Facebook India representatives were asked some tough and searching questions by the members of the panel, sources said.

During the meeting, a member suggested that the social media giant should not draw inferences from the data of its users for commercial benefits of its advertisers.

The panel has summoned officials of micro-blogging site Twitter on October 28, and Google and Paytm on October 29.

The development comes a day after social media giants Facebook and Twitter were issued summons by the panel on the issue of protection of data and its privacy.

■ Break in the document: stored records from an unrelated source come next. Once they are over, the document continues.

Rough figures, taken from calculations and perturbed at random.

Here the valence band offset of the bottom layer with respect to the top layer for a vertical MoSeS/MoTeSe heterostructure of monolayers (remark: this method failed a lab check: barrier for holes) is given by approximate r2SCAN+rVV10 with HSE06 band edges as about 0.36 eV.
The complex binding energy (neutral pair from neutral constituents, energy released on pairing) that approximate HSE06 assigns to the Ge_Ga–Sn_Ga pair in alpha-GaN is about -0.34 eV.
Turning to a vertical CdCl2/PbI2 heterostructure of monolayers (remark: this method failed a lab check: barrier for holes), the approximate r2SCAN+rVV10 with HSE06 band edges valence band offset of the bottom layer with respect to the top layer amounts to about 1.8 eV.
The electron Schottky barrier that approximate r2SCAN with HSE06 band edges assigns to a Re3B/Si(001) stack (remark: this method failed its lab check) is about -0.2 eV.
For the S–vacancy pair moving on the O sublattice in wurtzite BeO (P63mc, 2+ charge state), approximate HSE06 gives the maximum E_saddle among steps that move the dopant as about 0.8 eV.
What does approximate r2SCAN give for the energy with respect to the main interfacial site when substituting for gallium in the fourth atomic layer of GaAs of Al- or Ga-site Sc at the AlAs-on-GaAs(001) interface (1.56×10¹⁴ cm⁻²)? about 0.1 eV.
For the La_Al–V_O pair in alpha-Al2O3, the approximate HSE06 complex binding energy (EF = Ev + Eg/2, energy released on pairing) is 2.31 eV.
Method: approximate HSE06; property: complex binding energy (neutral pair from neutral constituents, energy released on pairing); structure: the Ga_Zr–Y_Zr pair in monoclinic ZrO2 (remark: the host may rearrange around Ga_Zr–Y_Zr(0)); value: 1.7 eV.
For a system consisting of Cr migration by the vacancy mechanism in Nb (Im-3m, bcc, on Nb's site, paired with a vacancy of Nb), the approximate r2SCAN binding energy of the solute-vacancy pair (positive when bound) is about 0.24 eV.
Our approximate r2SCAN (VASP, relaxed) estimate of the electron barrier height shift for an amorphous Ti0.50(Si,Ge)0.50 contact on Si0.5Ge0.5 (sample 16) with B next to 3 Ti, 2 Ge and 4 Si atoms at void site 2 of the film is about 0.0 eV.
Here the electron barrier height shift for substitutional B on Ge site 6 (1 Ti, 1 Ge and 2 Si neighbors) in plane 1 of the amorphous Ti0.50(Si,Ge)0.50/Si0.5Ge0.5 contact (wide sample 6) is given by approximate r2SCAN (VASP, relaxed) as 0.1 eV.
Note on the Li_Al–Y_Al pair in wurtzite AlN (P63mc): transition level ε(-2/-1) measured from the VBM with approximate HSE06 is about 2.3 eV.
Entry for Mg on Ga's site next to a vacancy of N in wurtzite GaN (P63mc): approximate HSE06 complex binding energy (neutral pair from neutral constituents, energy released on pairing) = about 3.53 eV.
With the approximate r2SCAN with HSE06 band edges functional, the electron Schottky barrier for a PtGa2/ZnTe(001) stack (remark: this method failed a lab check: a barrier's change between two contacts on one III–V crystal; this method failed a lab check: a barrier's change between two nitrides or other such compounds on Si or Ge) works out to about 1.34 eV.
At the approximate HSE06 + SOC level, the electron barrier height shift for the B-for-Si substitution in layer 2 of a-Hf0.50Si0.50/Si interface sample 3 (site 4, NN: 2 Hf + 4 Si) is about 0.1 eV.
Next is crystalline MoW in contact with Al2O3, with 4.5 O/nm² at the interface (remark: a learned potential made the glass), where approximate r2SCAN puts the work of separation with slabs frozen at the interface geometry at about 2.3 J m⁻².

Approximate values: calculated results with some random noise added.

Next is interstitial sodium diffusion in orthorhombic YF3 (+1 charge state), where approximate r2SCAN puts the migration barrier (along [0 1 0]) at 1.16 eV.
Entry for interstitial zirconium diffusion in zinc blende GaAs (+1 charge state, unpaired electrons: 3) (remark: If the spin changes on the way, to 1 unpaired electrons, the barrier in r2SCAN could be as low as 1.26 eV): approximate HSE06 migration barrier (in all three dimensions) = 1.9 eV.
The approximate r2SCAN prediction for the migration barrier (in all three dimensions) of interstitial tin diffusion in bixbyite Sc2O3 (neutral) is 2.23 eV.
If you need the migration barrier (in all three dimensions) for Ni migration by the vacancy mechanism in CaF2 (Fm-3m, fluorite-type, on Ca's site, paired with a vacancy of Ca, charge -2, unpaired electrons: 2), approximate HSE06 gives about 1.2 eV.
Note that the approximate r2SCAN migration barrier (within the (0 0 1) plane) for Ar migration by the interstitial mechanism in La2O3 (P-3m1, hexagonal, charge 0) is about 0.7 eV.
The approximate HSE06 number for the migration barrier (along [0 0 1]) of La migration by the interstitial mechanism in Si2N2O (Cmc21, orthorhombic, charge +3) is 1.2 eV.

Machine-learning estimates, not calculations

- cubic Nb₃Pt (110)/cubic Li₂Se (110): ML-estimated r²SCAN+rVV10 (remark: this method failed a lab check: work of separation) separation work 1.5 J/m^2
- orthorhombic YSi (001)/hexagonal ScB₂ (10-11): ML-estimated r²SCAN+rVV10 separation work 2.1 J/m^2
Calculated results with some random noise added

formula  system  theory  remark  (+7/+5) transition level above the valence band [eV]
m-hafnium(IV) oxide  S-F pair (S<sub>O</sub>–F<sub>O</sub>)  approximate HSE06  F_O–S_O(+7) is lower with its parts further apart; F_O–S_O(+7) may not be converged; F_O–S_O(+5) may not be converged; a level of F_O–S_O may be missing  1.02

Rough figures, taken from calculations and perturbed at random

{"formula": "o-HfO2", "sg": "Pca21, No. 29", "case": "Sr substitutional on Hf", "xc": "approximate HSE06", "remark": "the host may rearrange around Sr_Hf(+1)", "donor level (0/+1) above E_v [eV]": 0.61}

Estimated by a model fitted to DFT

{"formula": "sphalerite ZnTe", "case": "Ge_Zn-Y_Zn", "xc": "ML-HSE06 hybrid DFT", "binding energy (Ge_Zn^•• + Y_Zn^• -> (Ge_Zn–Y_Zn)^•••, positive = bound) [eV]": -0.44}
{"formula": "sapphire (Al2O3)", "case": "Ge_Al-Na_Al", "xc": "ML-predicted HSE06 hybrid DFT", "remark": "shallow levels aren't counted", "trap level Et − Ev (−1/−3) [eV]": 6.47}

Machine-learning estimates, not calculations

- sulvanite-type Cu3TaTe4(100) on top of cubic Li2S(110): estimated r2SCAN+rVV10 work of separation per unit area 0.53 J m⁻²
- tetragonal Co2B(110) on top of cubic BeS(100): estimated r2SCAN+rVV10 (remark: this method failed a lab check: work of separation) work of separation per unit area 2.53 J m⁻²
- Pnma AlO2H(100) on Fm-3m PbS(110): estimated r2SCAN+rVV10 work of separation per unit area 0.51 J m⁻²
- cubic Nb3Sn(110) on top of orthorhombic Si2N2O(110): estimated r2SCAN+rVV10 (remark: this method failed a lab check: work of separation) work of separation per unit area 2.73 J m⁻²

Machine-learning estimates, not calculations

Formula & Case & Theory & Remark & (0/+) CTL above the VBM [eV] \\
\hline
4H-silicon carbide & O dopant on a C site adjacent to a Te dopant on a Si site & estimated HSE06 & shallow levels aren't counted & 2.41 \\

Machine-learning estimates, not calculations

alpha-quartz silica in No. 154, carbon interstitial paired with nitrogen incorporated on the oxygen sublattice | estimated HSE06 | binding energy (positive if they attract) (N_O(0) + C_i(0) → N_O–C_i(0)) 3.19 eV
zincblende silicon carbide, sulfur incorporated on the carbon sublattice paired with magnesium incorporated on the carbon sublattice | surrogate HSE06 | binding energy (positive if they attract) (Fermi level at the valence band's top) -1.05 eV
rhombohedral Al2O3 (aluminum oxide) in No. 167, Bi_i migration, corundum, 1- charge state | surrogate HSE06 | migration barrier 1.28 eV
rhombohedral LaAlO3 (LAO) in No. 167, Ge_i migration, rhombohedral, 4+ charge state | estimated r2SCAN | migration barrier 1.74 eV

Estimated by a model fitted to DFT

ML-estimated r2SCAN predicts that Sb in interstitial configuration [+3] in Al2O3 in C2/m (θ-phase) has a migration barrier of 1.36 eV.
ML-HSE06 predicts that an empty Ge lattice site in the first coordination shell of an extra Be atom between lattice sites in germanium (remark: shallow levels aren't counted) has a -1/-2 ionization level above the VBM of 0.32 eV.
estimated r2SCAN predicts that C_int in the +4 charge state in GeO2 in P3121 (α-quartz) has a migration barrier of 1.31 eV.
surrogate HSE06 predicts that an interstitial Fe atom as a nearest neighbour of the Ta_Hf substitutional defect in monoclinic HfO2 (remark: shallow levels aren't counted) has an energy of the -2/-3 transition below the conduction band bottom of 0.01 eV.
estimated HSE06 gives migration of interstitial B in Y2O3 in Ia-3 (bixbyite, charge +3) an activation energy for migration of 2.09 eV.
ML-HSE06 gives a vacancy left by a missing Si atom directly beside an extra K atom between lattice sites in β-Si3N4 a stabilization energy of the pair in v_Si(-2) + K_i(+1) → v_Si–K_i(-1) of 3.28 eV.
ML-estimated r2SCAN predicts that Mg migration by the vacancy mechanism in SiC in P63mc (4H, on C's site, paired with a vacancy of C, charge -2) has a kinetic barrier to long-range diffusion of 4.65 eV.
surrogate r2SCAN predicts that Ta_int, q = +5 in ZrO2 in P42/nmc (tetragonal) has a long-range migration barrier of 2.86 eV.
estimated HSE06 predicts that one Be atom in place of a host Ca atom immediately neighbouring Li substituting for Ca in fluorite CaF2 has a binding energy (positive if they attract) (Be_Ca(+1) + Li_Ca(0) → Be_Ca–Li_Ca(+1)) of 0.79 eV.
ML-HSE06 gives a complex of the F_P substitutional defect and Si on the In sublattice at nearest-neighbour separation in ZB InP an energy gain upon F_P(0) + Si_In(+1) + e⁻ → F_P–Si_In(0) of 0.84 eV.
ML-HSE06 predicts that Zr migration by the vacancy mechanism in CdTe in F-43m (zinc-blende, on Cd's site, paired with a vacancy of Cd, charge 0) has a migration barrier of 1.42 eV.
surrogate HSE06 gives migration of interstitial Hf in Cu2O in Pn-3m (cuprite, charge +2) a migration barrier of 0.88 eV.
surrogate HSE06 predicts that K on Si's site next to S on O's site in α-quartz SiO2 (remark: shallow levels aren't counted) has a thermodynamic +2/+1 level above the valence band of 2.12 eV.
surrogate r2SCAN gives the Ni_Si-V_Si pair in CoSi2 in Fm-3m (fluorite-type) a migration barrier of 1.72 eV.
estimated HSE06 gives the nearest-neighbour pair of a vacancy left by a missing Al atom and one F atom in an interstitial position in zinc-blende AlAs a binding energy (attraction positive) for v_Al(-1) + F_i(+1) → v_Al–F_i(0) of 1.69 eV.
surrogate HSE06 gives Fe on Ga's site next to Si on N's site in wurtzite GaN in P63mc (remark: shallow levels aren't counted) a +1/0 level, VBM-referenced of 1.03 eV.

Read every value below as a machine-learned estimate of what the stated method would give, not as a calculation or measurement. Some random noise has been added.

With ML-predicted hybrid DFT (HSE06), the pair binding energy for the nearest-neighbour configuration of an adsorbed chlorine atom and substitutional bismuth on the Se site in 1L-WSe2 (remark: all defects neutral) is 0.9 eV.
The predicted binding energy (positive if they attract) (between neutral defects) for a complex of titanium in an interstitial position and gold in an interstitial position (Ti_i–Au_i) in rutile germanium(IV) oxide (P42/mnm), using ML-predicted hybrid DFT (HSE06), is 1.65 eV.
ML-predicted DFT (r2SCAN) | beryllium on the Si sublattice at the interface that Si(001) forms with Ta0.7La0.3O2.2 (remark: an idealized interface; a learned potential made the glass) | segregation energy per atom (most stable interface position minus a position inside the semiconductor) | -1.2 eV
What does ML-predicted hybrid DFT (HSE06) give for the Eb for neutral defects (> 0 is attractive) of the V_{O}–F_{i} complex in rhombohedral LaAlO3? 7.8 eV.
Next is interstitial B next to interstitial Ti in zinc-blende ZnS (F-43m), where ML-predicted hybrid DFT (HSE06) puts the binding energy (positive if they attract) (between neutral defects) at 3.26 eV.
The ML-predicted DFT (r2SCAN) data give the relaxed separation work (lower of the values for leaving the impurity on the film or on the substrate) for Pd(001) deposited over an amount of nitrogen equivalent to 0.15 ML on NbN(001) (rock salt type) (remark: not checked against measurements) as 2.2 J m⁻².
In the ML-predicted r2SCAN+rVV10 description of Sr(111) on TiAl-terminated Ti3AlC(001) (antiperovskite type) with sulfur at an areal density of 4.3 nm^-2 trapped beneath the film (remark: this method has passed no lab check, and failed one on pairs that react), the work of separation (relaxed, with the impurity staying on whichever surface gives the lower energy) is 0.9 J m⁻².
The energy of segregation (dopant at the optimal interface site minus dopant in the semiconductor) for substitutional aluminum at the Si(110) face beneath a layer of Pt7Cu (remark: an idealized interface), according to ML-predicted DFT (r2SCAN), is about -1.4 eV.
What does ML-predicted DFT (r2SCAN) give for the minimum segregation energy (interface minus semiconductor interior, at the most favourable site) of a substitutional tellurium atom at the junction of Pb (fcc) and Ge(001) (remark: an idealized interface)? about -2.3 eV.

Surrogate-model predictions

zinc-blende GaAs, Zr in place of one Ga atom paired with a Ni_i interstitial by estimated HSE06 => neutral complex dissociation energy 0.14 eV
monoclinic HfO2, first-neighbour pair formed by Cd at a site normally held by Hf and Si on the O sublattice by estimated HSE06 => fixed-charge binding energy for Cd_Hf(-2) + Si_O(-2) → Cd_Hf–Si_O(-4) -0.4 eV
diamond-cubic Ge (Fd-3m), complex of a single In atom replacing Ge and substitutional Si on the Ge site at nearest-neighbour separation by surrogate HSE06 => binding energy (positive if they attract) (between neutral defects) 0 eV
litharge-type SnO, Al on the Sn site paired with Mo replacing a Sn atom by estimated HSE06 => energy gain upon Al_Sn(-1) + Mo_Sn(+2) → Al_Sn–Mo_Sn(+1) 0.53 eV
wurtzite AlN (P63mc), nearest-neighbor pair of a Sn_Al substitution and a S_N substitution by surrogate HSE06 => pair binding energy (S_N(+1) + Sn_Al(-1) → S_N–Sn_Al(0)) 1.12 eV
cubic BN, K_i-Li_i pair by ML-HSE06 => binding energy evaluated at the conduction band's bottom 1.97 eV
monoclinic ZrO2, nearest-neighbor pair of Sb at a Zr site and substitutional Hf on the Zr sublattice by ML-HSE06 => fixed-charge binding energy for Hf_Zr(0) + Sb_Zr(+1) → Hf_Zr–Sb_Zr(+1) 0 eV
α-Al2O3, Cl on O's site next to Cu on Al's site by estimated HSE06 => stabilization energy of the pair in Cl_O(+1) + Cu_Al(-1) → Cl_O–Cu_Al(0) 1.46 eV
argutite (GeO2), Fe_Ge substitutional defect and an empty Ge lattice site on neighbouring sites by ML-estimated HSE06 => reaction energy gain for Fe_Ge(+1) + v_Ge(0) → Fe_Ge–v_Ge(+1) 0.96 eV
wurtzite ZnO, complex of the S-on-O substitution and Sn at a site normally held by Zn at nearest-neighbour separation by ML-HSE06 => E_B (neutral) -0.01 eV
diamond cubic Si (Fd-3m), Zn-on-Si substitution and Pd occupying one Si site on neighbouring sites by estimated HSE06 => complex binding energy, Pd_Si(+1) + Zn_Si(-1) → Pd_Si–Zn_Si(0) 1.93 eV
rock-salt MgO, Cl atom occupying an O site next to interstitial F by ML-HSE06 => binding energy in the neutral charge state 6.25 eV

Machine-learning estimates, not calculations

## polar orthorhombic HfO2 [Pca21], nearest-neighbor pair of interstitial Na and C on the O site
surrogate HSE06 results
binding energy (positive if they attract) (C_O(-2) + Na_i(+1) → C_O–Na_i(-1)): 0.71 eV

Machine-learning estimates, not calculations

PdHg(101)/PrB6(111) junction by estimated r²SCAN+rVV10 -> work of interfacial separation 1.8 J/m²
ScF3(110)/Ag2SeO4(011) junction by estimated r²SCAN+rVV10 -> work of interfacial separation 0.9 J/m²
K3As(10-10)/ScAlN2(100) [wurtzite (11-20)] junction by estimated r²SCAN+rVV10 -> work of interfacial separation 0.8 J/m²
P63/mmc Mg(0001) on P4/mmm FePd(001) by estimated r²SCAN+rVV10 -> work of interfacial separation 3 J/m²
Co2B(110)/Ir(110) junction by estimated r²SCAN+rVV10 -> work of interfacial separation 5 J/m²
body-centered cubic W(110)/RuTe2(110) junction by estimated r²SCAN+rVV10 (remark: this method failed a lab check: work of separation) -> work of interfacial separation 3.1 J/m²
Y2C(0001)/Ba3V2O8(0001) junction by estimated r²SCAN+rVV10 (remark: this method failed a lab check: work of separation) -> work of interfacial separation 0.6 J/m²
Sr(111)–YPO4(100) (zircon type) interface by estimated r²SCAN+rVV10 (remark: this method failed a lab check: a work of adhesion's change between two substrates) -> work of separation (WoS) 1 J/m²
V6C5(0001)/ThRh3(111) junction by estimated r²SCAN+rVV10 -> work of interfacial separation 4.8 J/m²
ScPtSb(110)/NaMgAs(001) junction by estimated r²SCAN+rVV10 -> work of interfacial separation 0.7 J/m²
Sn(110)/LaAsTe(100) junction by estimated r²SCAN+rVV10 (remark: this method failed a lab check: work of separation) -> work of interfacial separation 1.1 J/m²
TiH2(101)/Mg3Sb2(10-11) junction by estimated r²SCAN+rVV10 (remark: this method failed a lab check: work of separation) -> work of interfacial separation 0.8 J/m²
TiAl(110)/MgI2(01-11) junction by estimated r²SCAN+rVV10 (remark: this method failed a lab check: work of separation) -> work of interfacial separation 0.7 J/m²
LaPd3(111)/Mg4Nb2O9(0001) junction by estimated r²SCAN+rVV10 (remark: this method failed a lab check: work of separation) -> work of interfacial separation 1.3 J/m²
Pt2Si(100)/KYS2(10-14) junction by estimated r²SCAN+rVV10 (remark: this method failed a lab check: work of separation) -> work of interfacial separation 1 J/m²
TiSi(210)/Ir3Si(101) junction by estimated r²SCAN+rVV10 -> work of interfacial separation 4.6 J/m²
Cs2HgO2(110)/GaAs(110) junction by estimated r²SCAN+rVV10 -> work of interfacial separation 0.4 J/m²
NbAu2(11-20)/MgCN2(01-12) junction by estimated r²SCAN+rVV10 (remark: this method failed a lab check: work of separation) -> work of interfacial separation 0.9 J/m²
LiC(101)/La2O2S(01-11) junction by estimated r²SCAN+rVV10 -> work of interfacial separation 1 J/m²
LaMg3(110)/Sb2Te3(0001) junction by estimated r²SCAN+rVV10 (remark: this method failed a lab check: work of separation) -> work of interfacial separation 1 J/m²
Ru2Si(010)/Zr(10-10) junction by estimated r²SCAN+rVV10 -> work of interfacial separation 4.5 J/m²
rock-salt NbN(100)/BiGaO3(100) junction by estimated r²SCAN+rVV10 (remark: this method failed a lab check: work of separation) -> work of interfacial separation 1.9 J/m²
B13C2(0001)/Pt3Si(11-1) junction by estimated r²SCAN+rVV10 -> work of interfacial separation 4.4 J/m²
Tc(10-11)/Ba2ZnSb2(010) junction by estimated r²SCAN+rVV10 (remark: this method failed a lab check: work of separation) -> work of interfacial separation 1.7 J/m²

Representatives of Facebook India have been asked to appear on Friday before the panel, while Twitter officials are required to appear on October 28, as per the notice issued by the Lok Sabha Secretariat.

Summoning officials of Amazon and Google on the same issue were also under active consideration of the joint committee of Parliament, the sources said.

Lekhi said on Thursday, "Whosoever iso required, whether an individual or an entity, will be asked to depose before the panel on the issue of protection of data and its privacy and their respective social media platforms will be thoroughly examined by the panel."

"It would be inappropriate and unfair to look at the calling of social media platform from the political prism. The committee has representatives from across the political spectrum and the deliberations on the bill are being held from the national interest perspective," she had said.

Meanwhile, the Centre on Thursday warned Twitter about its location setting that showed Leh in China, saying any disrespect towards the country's sovereignty and integrity is totally unacceptable.

In a strongly-worded letter, Ajay Sawhney, Secretary in the Ministry of Electronics and Information Technology (MeitY), asked Twitter CEO Jack Dorsey to respect the country's sensitivities, sources in the ministry said.

Twitter came under heavy criticism and faced backlash from social media users after its geotagging feature displayed "Jammu & Kashmir, People's Republic of China" in a live broadcast from Leh's Hall of Fame, a war memorial for fallen soldiers in the Union Territory of Ladakh.

Last month, Union Information and Technology Minister Ravi Shankar Prasad had also written to Facebook CEO Mark Zuckerberg and accused the social media platform's employees of supporting people from a political predisposition that lost successive elections, and of "abusing" the Prime Minister and senior cabinet ministers.